Picture this- walking into a room full of engineers, scientists, artists, inventors, leaders, and innovators who are only seven and eight years-old. You just pictured my classroom. I am so incredibly fortunate to teach 22 inquisitive second graders. Each student has so many unique qualities that they bring to the table. I think of each student as a puzzle piece. Without one piece, our class puzzle is incomplete.
I teach at a low-income school that is located in the Upstate of South Carolina, where kindness is a priority and learning is an adventure.
Our school works hard to provide support and opportunities that open numerous doors for our students to grow and succeed.
My students are often faced with difficult obstacles in and out of the classroom, from personal struggles to learning disabilities. Despite those obstacles, my goal is to provide a meaningful learning environment, that will encourage students to see their abilities and know that anything is possible. In our classroom, we love to discover new topics, take on challenges, solve problems, and navigate through second grade learning together.
Incorporating STEAM into your classroom opens up a world of possibilities. Students will develop a love for science, math, and the arts. STEAM activities are an effective way to help design and mold students into critical thinkers. Students who are exposed to STEAM are able to think like scientists. They experience hands-on activities that allow them to view things differently and focus on specific details while simultaneously looking at the bigger picture.
STEAM also encourages students to collaborate and work together.
It is a very meaningful way to teach students to value others’ opinions and ideas.
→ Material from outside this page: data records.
| Crystal | Symmetry | System | Method | Result |
|---|---|---|---|---|
| Ca$_{2}$AuO$_{2}$Br(11$\bar{2}$0) surface | R$\bar{3}$m | 5.7 Å film | HSE06 | electron affinity χ 1.7 eV |
| Zr$_{8}$NO$_{3}$ | C2/m | - | rMS-RPBEl | density of states N(E) averaged over approximately E$_{F}$ ± 0.4 eV 0.458 states/eV per atom |
| CsCl$_{2}$(010) surface | C2/m | 11.8 Å film | HSE06 | computed direct band gap 2.608 eV |
| Pd$_{2}$Au | I4/mmm | neutral point defect B$_\text{i}$, 27-atom cell | r2SCAN | largest host-atom relaxation distance 0.114 Å |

Simulation summary

Task: estimate the optB88-vdW result for La at the Ca position in CaIn2Si2 (space group P4mm) (16.7% La doping).
Answer: density of states within about 0.4 eV of the Fermi energy 0.237 states/eV per atom

Q: What does revTPSS give for a neutral Cu vacancy (5-fold site) in SrCu2Sb2 (space group P4/nmm) (30 atoms per supercell)?
A: The density of states within about 0.4 eV of the Fermi energy is 0.312 states/eV per atom.

Task: estimate the PBE+D3(BJ) result for ordered Ta0.5Nb0.5S2 (space group P63/mmc).
Answer: density of states within about 0.4 eV of the Fermi energy 0.546 states/eV per atom

Q: What does GFN1-xTB (tight binding) give for B at the Si position in ordered Ge0.875Si0.125 (space group R3) (1 out of 4)?
A: The density of states within about 0.4 eV of the Fermi energy is 0.184 states/eV per atom.

Task: estimate the r2SCAN meta-GGA result for Na at the Zr position in Hf3ZrMo2N6 (space group R3) (1 out of 4).
Answer: density of states within about 0.4 eV of the Fermi energy 0.402 states/eV per atom

Q: What does DFT (PBE) give for C at the N position in Re2N (space group P63/mmc) (1 out of 8)?
A: The density of states within about 0.4 eV of the Fermi energy is 0.358 states/eV per atom.

Task: estimate the DFT-LDA result for a neutral N vacancy (site 1 of 4) in ZrTi2N3 (space group P2/m) (24-atom cell).
Answer: density of states within about 0.4 eV of the Fermi energy 0.411 states/eV per atom

Q: What does WC give for As at the S position in TaWS2Se2 (space group P-6m2) (25% As doping)?
A: The density of states within about 0.4 eV of the Fermi energy is 0.435 states/eV per atom.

Computed values

Sr2LaRuO6 (space group P2_1/c, no. 14) was studied in r2SCAN, where its energy separation to the next valence band of the same spin equals 0.06 eV. Within r2SCAN+U, K2TlUBr8 (space group P2/m) is found to have an energy separation to the next valence band of the same spin of 0.17 eV. MnInF5 (space group Immm, no. 71) was studied in r2SCAN+U, where its energy separation to the next valence band of the same spin equals 1.18 eV. BaAg(SO4)2 (space group C2/m) was studied in r2SCAN, where its energy separation to the next valence band of the same spin equals 0.13 eV. RbTlPaCl6 (space group P-31c, no. 163) was studied in r2SCAN+rVV10, where its energy separation to the next valence band of the same spin equals 0.00 eV and its splitting between the highest spin-up and highest spin-down valence states equals 2.45 eV. Within r2SCAN, Cs3HgF6 (space group P2_1/c, no. 14) is found to have an energy separation to the next valence band of the same spin of 0.00 eV. AgCrO4 (space group P2_1/c, no. 14) was studied in r2SCAN+rVV10, where its energy separation to the next valence band of the same spin equals 0.00 eV. Within r2SCAN, K3Ca2IrO6 (space group C2/m, no. 12) is found to have an energy separation to the next valence band of the same spin of 0.29 eV. Within r2SCAN+U, LuCrO2 (space group P2/c, no. 13) is found to have an energy separation to the next valence band of the same spin of 0.40 eV. Within r2SCAN, RbYb(SO4)2 (space group P2/c, no. 13) is found to have an energy separation to the next valence band of the same spin of 0.00 eV and a splitting between the highest spin-up and highest spin-down valence states of 0.13 eV. Within r2SCAN, LiGdS2 (space group R-3m, no. 166) is found to have an energy separation to the next valence band of the same spin of 0.10 eV. Co15O28 (space group P-1, no. 2) was studied in r2SCAN+U, where its energy separation to the next valence band of the same spin equals 0.00 eV. Within r2SCAN, MgFeB14 (space group Imma, no. 74) is found to have an energy separation to the next valence band of the same spin of 0.00 eV. KMnCl3 (space group Pm-3m) was studied in r2SCAN+U, where its energy separation to the next valence band of the same spin equals 0.00 eV. CsCaUCl6 (space group P-31c, no. 163) was studied in r2SCAN+U, where its energy separation to the next valence band of the same spin equals 0.00 eV. Fr2NiF5 (space group P4/mmm, no. 123) was studied in r2SCAN+U, where its energy separation to the next valence band of the same spin equals 0.35 eV. C22H22Cl2CuN2O8S2 (space group P-1) was studied in r2SCAN+rVV10, where its energy separation to the next valence band of the same spin equals 0.61 eV and its splitting between the highest spin-up and highest spin-down valence states equals 0.24 eV. Within r2SCAN+U+rVV10, FrFeI3 (space group C2/c, no. 15) is found to have an energy separation to the next valence band of the same spin of 0.00 eV. Within r2SCAN+rVV10, Tl2CeBiSe4 (space group P2/m) is found to have an energy separation to the next valence band of the same spin of 0.64 eV and a splitting between the highest spin-up and highest spin-down valence states of 0.63 eV. Within r2SCAN+U+rVV10, BaCrCl4 (space group C2/m) is found to have an energy separation to the next valence band of the same spin of 0.06 eV. Sr2MgRhO6 (space group I4/m, no. 87) was studied in r2SCAN, where its energy separation to the next valence band of the same spin equals 0.00 eV. FeHP2O7 (space group P21/c) was studied in r2SCAN+U, where its energy separation to the next valence band of the same spin equals 0.00 eV. Within r2SCAN, CsSr2PuO5 (space group Immm) is found to have an energy separation to the next valence band of the same spin of 0.12 eV. SrMn3(AsO4)3 (space group Imma) was studied in r2SCAN+U, where its energy separation to the next valence band of the same spin equals 0.00 eV.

Students learn how to delegate responsibilities and use their strengths to work together.
I plan to use STEAM materials to explore our Force and Motion Unit. Students will be able to use science and engineering practices to construct different objects that will be great visual representations for learning the concepts of motion. Students will build ramps, swings, catapults, and other structures using the K'Nex, Magnet Tiles, Magnet Wands, Tinkertoys, Zoob set, Marble Run, and Popsicle sticks. They will use the bouncy balls, toy cars, and marbles to test their structures and watch the relationship between the motion of an object and the pull of gravity. Students will also learn about the different contact forces (pushing, pulling, throwing, dropping, and rolling) and noncontact forces (gravity and magnets) that are involved with motion. I would love to give my students the educational opportunity to explore their imagination and creativity through STEAM.